Non-Linear Forced Response of Vibrating Mechanical Systems: The Impact of Computational Parameters

The harmonic balance method (HBM) is a widely used method for determining the forced response of non-linear systems such as bladed disks. This paper focuses on analyzing the sensitivity of this method to key computational parameters and its robustness. HBM and HBM coupled with pseudo arc length continuation are used in this paper to solve the equation of motion of a test case. The pseudo arc length continuation is necessary because when intermittent contact occurs, natural continuation cannot guarantee solver convergence. Intermittent contact, in addition to turning points, introduces further problems, which are caused by an infinite sequence of decaying, but not zero, Fourier coefficients.
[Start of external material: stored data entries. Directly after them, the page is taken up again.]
First-principles data

Formula  Symmetry  Case  Theory  Result
Ta2Ge  I4/mmm  -  PBEsol+SOC  DOS within ~0.2 eV of E_F 0.488 states/eV per atom; mean Fermi speed 5.013 10⁵ m/s
trigonal TaPtS3Se  No. 156  -  r²SCAN+rVV10  DOS within ~0.2 eV of E_F 0.339 states/eV per atom; VRH shear modulus G 29.75 GPa; VRH-averaged elastic modulus E 73.55 GPa; C11 171.5 GPa; C12 47.81 GPa; C13 18.44 GPa
orthorhombic Ca2Ir2Al  No. 71  -  DFT (PBEsol)  DOS within ~0.2 eV of E_F 0.442 states/eV per atom
cubic CsRbLaRuO6  No. 216  -  DFT (PBEsol)  DOS within ~0.2 eV of E_F 0.531 states/eV per atom
tetragonal FeRh4AgGa2  No. 123  -  DFT (r2SCAN)  DOS within ~0.2 eV of E_F 0.411 states/eV per atom; spin polarisation of the electronic states near the Fermi level -31.88 %; largest on-site spin moment 3.398 Bohr magnetons
monoclinic Pd3Mn7  No. 12  -  HSE03  DOS within ~0.2 eV of E_F 0.417 states/eV per atom; spin polarisation of the electronic states near the Fermi level -45.72 %; largest on-site spin moment 4.083 Bohr magnetons
Cu2GeAs2  I-42d  on the lattice of Cu2GeP2  hybrid DFT (HSE06)  DOS within ~0.2 eV of E_F 0.034 states/eV per atom
T′-phase La2CuO4  -  -  DFT (PBEsol)  DOS within ~0.2 eV of E_F 0.124 states/eV per atom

This results in the need to oversample the non-linear force time signal to avoid convergence problems. The computational parameters investigated in this paper are the samples per period, which determine the number of points in which the time signal is discretized, and the harmonic truncation order. In addition, the connection of contact parameters, such as friction and contact stiffness, with computational parameters is analyzed. This study shows that the number of time samples per period is the most limiting parameter when intermittent contact occurs; whereas, in the absence of intermittent contact convergence, problems can be avoided with a reasonable number of time points. Poor discretization of the signal leads to a bad computation of Fourier coefficients and thus a lack of convergence. Sensitivity analysis shows that the samples per period depend on the contact parameters, especially normal stiffness. To ensure the solver robustness, it is important to set the computation parameters appropriately to ensure the convergence of the solver while avoiding unnecessary computation effort.